As expected, the FCC under chairman Kevin Martin turned the tables on cable à la carte, contending that most cable television customers would save money if allowed to pay for only the channels they want to watch.
That finding comes from a new FCC report released last week. It reverses a finding under Michael’s Powell’s leadership at the commission. Under Powell’s leadership, the FCC determined à la carte would result in higher subscription costs. Martin said that earlier report was “flawed.”
The new FCC research said cable subscribers would save as much as 13 percent on their cable bills if they could buy only the channels they wanted instead of being forced to pay for hundreds of them. The average household, the commission said, watches only 17 channels.

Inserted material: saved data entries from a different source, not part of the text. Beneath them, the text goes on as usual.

DFT results

Compound, System, Functional, Remark, Result
low-density amorphous InGaZnO4 (5.24 g/cm³), "In atom (bonded to 5 O at 2.10 to 2.19 Å), pristine, quenched model 5", r²SCAN with semicore states, "such values missed their lab check, which had only other elements; a learned potential made the glass", QCC C_Q for In-115 -170 MHz
additional vanadium atom in the amorphous Ta36Si14N50 matrix, "seeded in the largest open-volume sites and relaxed, site-averaged", r²SCAN, not checked against measurements; a learned potential made the glass; the glass settled further at some sites, insertion energy relative to bulk V -0.67 eV
amorphous SiO2 with a surface OH concentration of 4.1 × 10¹⁴ cm⁻², "etch step (*O)3Si(OH) + HCl(g) → (*O)2SiCl(OH) + *OH (HCl breaking the Si-O back bond), initial d(Si–O) = 1.59, 1.61, 1.64, 1.65 Å at one Si site, 1.45 nm² supercell", ωB97M-V//r²SCAN+rVV10, "not checked against measurements; one patch of a glass that a learned potential made; one site of one small amorphous model; the surface is metastable, as it has a lower form", "energy of adsorption before the reaction step (negative if bound) -0.41 eV; reaction energy ΔE_r from the isolated reactants to the product 0.54 eV; energy of reaction at the most stable site found, referenced to the separated reactants -0.66 eV"
bare Mo(110), "Cl atom (bonded to Si, and to Mo of the surface) of intact adsorbed SiH2Cl2, coverage 0.89 per nm²", r²SCAN+rVV10, "at best metastable, as a reacted form is lower", Cl-Si bond distance 2.26 angstrom; interatomic distance of the Cl-Mo bond (adsorbate to substrate) 2.59 angstrom; vertical distance above the highest heavy atom of the adsorbate-free surface 2.6 angstrom
"hydroxylated monoclinic HfO2(001), with 7.6 bridging OH per nm²", "band of the bend of OH bonded to two Hf (the highest in wavenumber of 3 such; 2 modes per cell) at the reacting site before the step O-H* + SiMe3(NMe2) → O-SiMe3* + HNMe2, 1.1 nm² cell", GGA-PBEsol, such values missed their lab check in r2SCAN+rVV10, intensity-weighted band center in the harmonic approximation 1128 cm⁻¹
bare amorphous Al2O3 substrate, "reaction SiMe3(NMe2) → SiC4H12N* + CH3* (SiMe3(NMe2) = (dimethylamino)trimethylsilane), in-plane cell area 1.11 nm²", optB88-vdW//r²SCAN+rVV10, not checked against measurements; one patch of a glass that a learned potential made, "reaction energy with the products still adsorbed, referenced to the separated reactants -2.54 eV"
CH3C(O)2CHC(CH2)O* + O* → CH3C(O)2CHC(CH)O* + OH* on Ru(10-15), -, r²SCAN+rVV10//rev-vdW-DF2, the same calculation in rev-vdW-DF2 missed its lab check, activation energy relative to the separately adsorbed reactants 1.96 eV
zircon-type ZrSiO4, "O vacancy defect adjacent to a Zr vacancy defect, lowest-energy configuration for each charge state", DD-r²SCAN, not checked against measurements, (0/-2) transition level above the valence band 2.28 eV; pressure coefficient of ε(0/-2) − E_V 12 meV/GPa; pressure coefficient of the depth of the (0/-2) charge transition level below the conduction band edge 15 meV/GPa
m-HfO2(010) with TiN(001) top and bottom electrodes and 3.7 additional O atoms per nm², Hf atom (bonded to 1 N at 1.99 Å and 5 O at 2.04 to 2.36 Å; bonded to the added N; 3.0 Å into the monoclinic HfO2(010) from the electrode's outer plane) at interstitial N (1.7 Å into the monoclinic HfO2(010) from the electrode's outer plane) in a stack, r²SCAN, one small model of the interface; includes a wider rearrangement of the stack, q_Bader(Hf) in the ground state 2.61 e; occupancy gain of the atom carrying the core hole (states within about ±1 eV of E_F) 0.15
gas-phase silylation Si(CH3)3(N(CH3)2) + Si2H6 → CH3N(CH3)Si(CH3)2SiH3 + SiH3CH3, -, ωB97X-D3(BJ), -, d(Si-C) for the reacting bond of reactant 1 1.87 angstrom; BO_Mayer(Si–C) of the reacting bond in reactant 1 1.13; Hirshfeld partial charge on the Si atom of the first reactant 0.41 e; length of the reacting Si–Si bond in the second reactant 2.33 angstrom; Mayer bond order (MBO) of the second reactant's reacting Si–Si bond 0.95; Hirshfeld charge q(Si) at the reaction centre of the second reactant 0.2 e
bare Ir(111) surface, "surface Ir atom (bonded to 9 Ir, and to Ta of the adsorbate; 0.1 Å above the adsorbate-free surface's top heavy atom) beside intact adsorbed Ta(NMe2)5, coverage = 0.98/nm2", RPBE ΔSCF on r²SCAN+rVV10 geometries, "its lab check passed, but had no case like this; partly dissociated, with a bond stretched by over 18%", Ir 4f7/2 XPS peak position on a Fermi-referenced binding-energy scale calibrated with one measured line 60.33 eV; Ir 4f7/2 core-level shift with respect to the substrate line -0.48 eV
organosilica glass (SiCOH) with equimolar CH3 and Si (model composition Si22C22O33H66), "reaction Si-CH3 + HF → Si-F + CH4 of one molecule with one Si-CH3 bond, lowest among the bonds of this kind examined", r²SCAN+rVV10, this method missed its lab check on reaction energies; the glass is a bond-switching model, "ΔE_r (free gas + empty glass → reacted glass + free gaseous byproduct, < 0 if favorable) -1.73 eV"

DFT results

## delafossite CuYO2 (R-3m, No. 166), Cu-site Mn, 1 in every 7 substituted
WC results
remark: doubtful: it includes the strain energy of another functional's geometry
energy of substitution: -0.1 eV

## Pt2Sc3Mg (Pmc21, No. 26), Sc-site Zr (site 1 of 3), 1 in every 12 substituted
r2SCAN+SOC results
energy of substitution: 0.4 eV

## Nb10Ga6C (P-31m), Sn substituting for Ga, 1 in 12
SG4 results
remark: doubtful: it includes the strain energy of another functional's geometry
energy of substitution: 0.4 eV

## 1T-TiS2 (P-3m1), Ge substituting for Ti, 1 in 9
r2SCAN+D3(BJ)-ATM+SOC results
energy of substitution: 4.3 eV

## MgSeO4 (Pnma, No. 62), O-site P (site 3 of 3), 1 in every 32 substituted
HSE06 results
energy of substitution: 5.0 eV

## FeSi2 (P4/mmm, No. 123), Fe-site Be, 1 in every 8 substituted
PBEsol results
energy of substitution: 2.2 eV

## palmierite-type Nb2Ba3O8 (R-3m, No. 166), O-site Ge (2-fold site), 1 in every 32 substituted
r2SCAN results
energy of substitution: 7.6 eV

## Sn2Ti2TaSe10 (P3m1, No. 156), Se-site P (site 9 of 10), 1 in every 30 substituted
HSE06+D3(BJ) results
energy of substitution: 1.8 eV

## Ti5Ge2Si (Fmmm, No. 69), Si-site In, 1 in every 4 substituted
HSE06 results
energy of substitution: 1.7 eV

## GaCr4Nb (F-43m, No. 216), Ga-site Sn, 1 in every 4 substituted
HSE06 results
energy of substitution: 0.3 eV

## ZrVRh6 (P4/mmm), Mo substituting for V, 1 in 4
r2SCAN results
energy of substitution: 0.5 eV

## monoclinic TaBiBa2O6, Ba-site Cs, 1 in every 6 substituted
PET-OMAD-S (machine-learned potential) results
energy of substitution: 3.0 eV

## rutile GeO2, Ge-site Nb, 1 in every 16 substituted
LDA results
remark: doubtful: it includes the strain energy of another functional's geometry
energy of substitution: -1.4 eV

## NiZrB4 (Cmmm, No. 65), Ni-site Co, 1 in every 4 substituted
PBEsol results
energy of substitution: -0.5 eV

## Bi2Sr2O5 (P21/m, No. 11), Bi-site Mg (site 1 of 2), 1 in every 8 substituted
r2SCAN results
energy of substitution: -0.3 eV

## Nb2VCN2 (Pm), P substituting for C (site 1 of 2), 1 in 4
SOGGA11 results
remark: doubtful: it includes the strain energy of another functional's geometry
energy of substitution: 0.8 eV

## AgLiCl2 (I-42d, No. 122), Cl-site S, 1 in every 16 substituted
PBEsol results
energy of substitution: 2.1 eV

## Pb6Sn2S7Se (Pmmm), In substituting for Sn, 1 in 4
N12 results
energy of substitution: 0.4 eV

## Mn3Sn2Se2 (R-3m), Sb substituting for Sn (12-fold site), 1 in 8
PBEsol results
energy of substitution: 0.3 eV

## AlIn2BP4 (Amm2, No. 38), Al-site Ga, 1 in every 4 substituted
WC results
remark: doubtful: it includes the strain energy of another functional's geometry
energy of substitution: 0.5 eV

## Pd2Ca5Ge (Fmmm, No. 69), Pd-site Ni, 1 in every 8 substituted
r2SCAN results
energy of substitution: 1.5 eV

## TiSi2C3 (Imm2, No. 44), Si-site Al, 1 in every 10 substituted
MS0 results
energy of substitution: 1.5 eV

## Ag3AsO4 (R3c, No. 161), O-site S (1-fold site), 1 in every 16 substituted
PBEsol+D3 results
remark: doubtful: it includes the strain energy of another functional's geometry
energy of substitution: 0.8 eV

## SrWO4 (C2/c), Co substituting for W, 1 in 4
r2SCAN+rVV10 results
energy of substitution: 8.9 eV

## Zn2Cd2Be3Se7 (Cm, No. 8), Se-site Te (site 2 of 7), 1 in every 21 substituted
r2SCAN+SOC results
remark: doubtful: it includes the strain energy of another functional's geometry
energy of substitution: 0.6 eV

## InPd2F8 (C2/m, No. 12), F-site Cl (site 3 of 3), 1 in every 24 substituted
SevenNet-l3i5 (machine-learned potential) results
energy of substitution: 1.5 eV

## Ga3InP4 (Amm2, No. 38), In-site Zn, 1 in every 4 substituted
PET-OMat-S (machine-learned potential) results
energy of substitution: 0.0 eV

## Al2IrLa (R3m, No. 160), Ir-site Co, 1 in every 16 substituted
r2SCAN results
energy of substitution: 1.9 eV

## tetragonal TiZn2O4, Ti-site Ta, 1 in every 4 substituted
LDA results
remark: doubtful: it includes the strain energy of another functional's geometry
energy of substitution: 1.5 eV

## Ga4As3Bi (C2), Te substituting for As (site 1 of 2), 1 in 18
r2SCAN results
remark: doubtful
energy of substitution: 0.5 eV

## Hf5Si3 (P-31m, No. 162), Hf-site Ba (15-fold site), 1 in every 30 substituted
SevenNet-0 (machine-learned potential) results
energy of substitution: 3.3 eV

## V2WTaS8 (Pmm2, No. 25), vanadium-site Al (site 1 of 2), 1 in every 4 substituted
r2SCAN+rVV10 results
remark: doubtful
energy of substitution: 2.2 eV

The cable industry protested the findings of the report, while consumer advocates and congressional supporters praised it. Sen. John McCain (R-Ariz.), a congressional supporter of à la carte, announced he will introduce legislation this week to require channel choice.
The National Cable & Telecommunications Association (NCTA) protested the finding. “Over the last 25 years, the American free enterprise system created the most diverse video programming on earth with the best value for the customer,” said Kyle McSlarrow, the NCTA president. “It is disappointing that the updated report relies on assumptions that are not in line with the reality of the marketplace.”
Cable programmers argue that selling bundles of channels allows them to produce a greater variety of programming. If subscribers were allowed to pick only the channels they wanted, the industry says many programs that have small but dedicated followings would have to be shut down.